The French are richer than the British. They have more stuff and a higher quality of life. It would be good for more British people to have more stuff and a higher quality of life. Building more housing allows both for more people to afford a (better quality of) primary residence, and for more people to have a holiday home. Those are all good. Focussing on utilisation is Green Party, NIMBY, degrowth, pro-poverty thinking. It sees a fixed pie and thinks how to distribute it instead of trying to make everything better for everyone.

More housing. A holiday home should be an utterly normal thing for a middle class family like in Finland or Spain.


> Building more housing allows both for more people to afford a (better quality of) primary residence

As long as residential homes are a vehicle for investors rather than _living in_ (by the owner) you will have a problem.


Agreed. Thankfully we know what it takes to make housing a crappy investment vehicle. Build more housing. Build so much housing that returns on capital invested are flat, live Tokyo since 2000, or negative, like Seattle over the last five years.

Make building housing legal again.

Also. Renters deserve housing too. Restricting housing to the owner occupied is a great way to hate things by social class but I see no reason to further favour a population that’s richer and more powerful than the rest of the population already.

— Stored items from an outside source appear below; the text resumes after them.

Computed values

| compound | space group | system | method | remark | result |
|---|---|---|---|---|---|
| La₈Bi₃Te₄Se | R3̄m | substitutional I on the Te site (I_Te) (site 2 of 2), 1-in-8 replacement | HSE06 | - | density of states N(E) averaged over approximately EF ± 0.4 eV 0.438 states/eV per atom |
| MnZnF₄ | Pnc2 | - | r2SCAN+rVV10 | not the ground state | largest local spin magnetic moment μ_spin 4.412 μB |
| fergusonite LuNbO4 | C2/c | Sb substituting for Lu, 1 in 4 | PBEsol | - | calculated widest band gap in the vicinity of the Fermi level 2.249 eV; calculated energy separation between the highest filled and lowest empty states 2.249 eV |
| InSbSe₃ | - | neutral missing Se atom (v_Se) (next to 1 In and 2 Sb) in a sheet, 20-site supercell | HSE06 | - | calculated energy separation between the highest filled and lowest empty states 0.420 eV |
| MnPt₅ | C2/m | - | r2SCAN+rVV10 | not the ground state | formation energy -0.31 eV per atom |
| HfZrSe₂Te₂ | P3m1 | - | rVV10 | doubtful | density of states N(E) averaged over approximately EF ± 0.4 eV 0.296 states/eV per atom |
| Cd7Se5Te2 | R3m | Hg substituting for Cd (site 7 of 7), 1 in 21 | r2SCAN+D3(BJ)-ATM | - | energy of substitution 0.95 eV |
| AgBSe2 | - | (110) film, about 8 Å thick (on the ordered crystal's own axes) | LDA | - | electron affinity χ 3.95 eV |
| HfZr₄Al | Amm2 | - | rMS-RPBEl | - | formation energy -0.14 eV per atom |
| WAl12 | Im-3 | - | rev-vdW-DF2 | doubtful | density of states N(E) averaged over approximately EF ± 0.4 eV 0.321 states/eV per atom |
| (112̄0)-oriented PrAlH₆ surface | R3̄m | d_slab = 6.3 Å | HSE03 | - | calculated energy gap 3.07 eV |
| (100)-oriented LiBaGaP₂ surface | C2/m | d_slab = 5.4 Å | HSE12 | doubtful: it includes the strain energy of another functional's geometry | specific surface energy 0.92 J/m^2 |
| GaTaO₄ | C2/m | - | PBEsol | - | bulk elastic modulus 180 GPa |
| Ti₃MoCo₂ | P4/mmm | - | r2SCAN | - | density of states N(E) averaged over approximately EF ± 0.2 eV 0.857 states/eV per atom |
| Sc3Hf2Sb3 | P63/mcm | In substituting for Sb, 1 in 12 | mBEEF | doubtful: it includes the strain energy of another functional's geometry | energy of substitution 1.10 eV |
| (010)-oriented FeGeOS surface | P2₁2₁2₁ | d_slab = 7.2 Å | LDA | - | electron work function 4.97 eV |
| MoPtNi2 | Pnma | Al substituting for Pt, 1 in 8 | HSE06 | doubtful: it includes the strain energy of another functional's geometry | energy of substitution 0.02 eV |
| In₂GeTe₆ | C2/c | - | SevenNet-0 (machine-learned potential) | - | lowest zone-centre optic mode frequency (negative when imaginary) 10.98 1/cm |
| Li₈Te₃SeO₁₆ | P2 | - | HSE06 | doubtful: it includes the strain energy of another functional's geometry | Li₂TeO₄–Li₂SeO₄ mixing energy (P4122 endmembers as reference) 5.212 meV/atom |
| Ni₄AgAl₅ | P4/mmm | neutral missing Ag atom (v_Ag), 40-site supercell | r2SCAN | - | density of states N(E) averaged over approximately EF ± 0.4 eV 0.363 states/eV per atom |
| MnCo₅Ge₃ | P6₃/mcm | substitutional Ni on the Co site (Ni_Co) (11-fold site), 1-in-20 replacement | r2SCAN | not the ground state | a 7.016 Å; mean distance between the dopant and its 11 nearest neighbours 2.544 Å |
| TiCr₂ | - | (101̄0) slab, about 8 Å thick, with iron in place of the outermost chromium | PBEsol | - | calculated energy gap 0.00 eV |
| Na2HOBr | P21/m | neutral Br vacancy, 30-atom cell | optB88-vdW | doubtful: the moment doesn't fit the electron count, so bands are partly filled on this k-mesh | total spin magnetic moment of the cell 0.889 μB; largest local spin magnetic moment μ_spin 0.110 μB |
| SrNi₂Si₂ | I4/mmm | neutral antisite Si on the Ni sublattice (Si_Ni), 25-atom cell, μi = μi(pure element) | SevenNet-0 (machine-learned potential) | - | formation energy 0.44 eV |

Why not enable a dynamic rental sector so people can move around the country to better jobs? Feels mean to trap people.


Greed, combined with a housing shortage, and the housebuilding that is going on being poorly planned (no new infrastructure, as many homes crammed onto small patches of land as possible, usually designed around car ownership but without space for the cars, etc) and focused on maximum profit.


We should build more housing so that homes aren't such good investments that people are tempted to do this.


There are more 2nd homes in France because rural housing is relatively cheap and there are lots of land. However the way the employment market works in France has screwed the younger people, I think. It's easy to stay in a job once you have one but hard to get started as a younger person. If I had to guess, France, Italy, Spain etc are in way more decline than the UK as a whole and Germany is spending hard to prop up a lot of the EU.


Note that in France, unlike on your first home, you don't pay taxes on your second home. See e.g. https://chasebuchanan.com/property-tax-in-france-residential....


That's not true. In France you pay both taxe foncière (on any and all property you own) and taxe d'habitation (unless you're renting it for the whole year) on second(and more) homes you own. With some exceptions like newbuilds, newly renovated for better insulation, in very rural places, etc.

https://www.service-public.fr/particuliers/vosdroits/F59/per...

https://www.service-public.fr/particuliers/vosdroits/F42


Regarding housing (and land ownership) specifically, France is over twice the size of the UK with a similar population. So there are underlying constraints that cannot easily be papered over with policy.


What an ugly, impoverished view of the world. Someone sees that the UK is poorer than it would be if economic policy wasn’t a disaster and wants to publicise that so it can be improved and tens of millions of people’s lives improved and you’re looking for an “angle”.

Poverty is bad. There’s the angle.


Tufton Street thinktanks [1] are not trying to reduce poverty.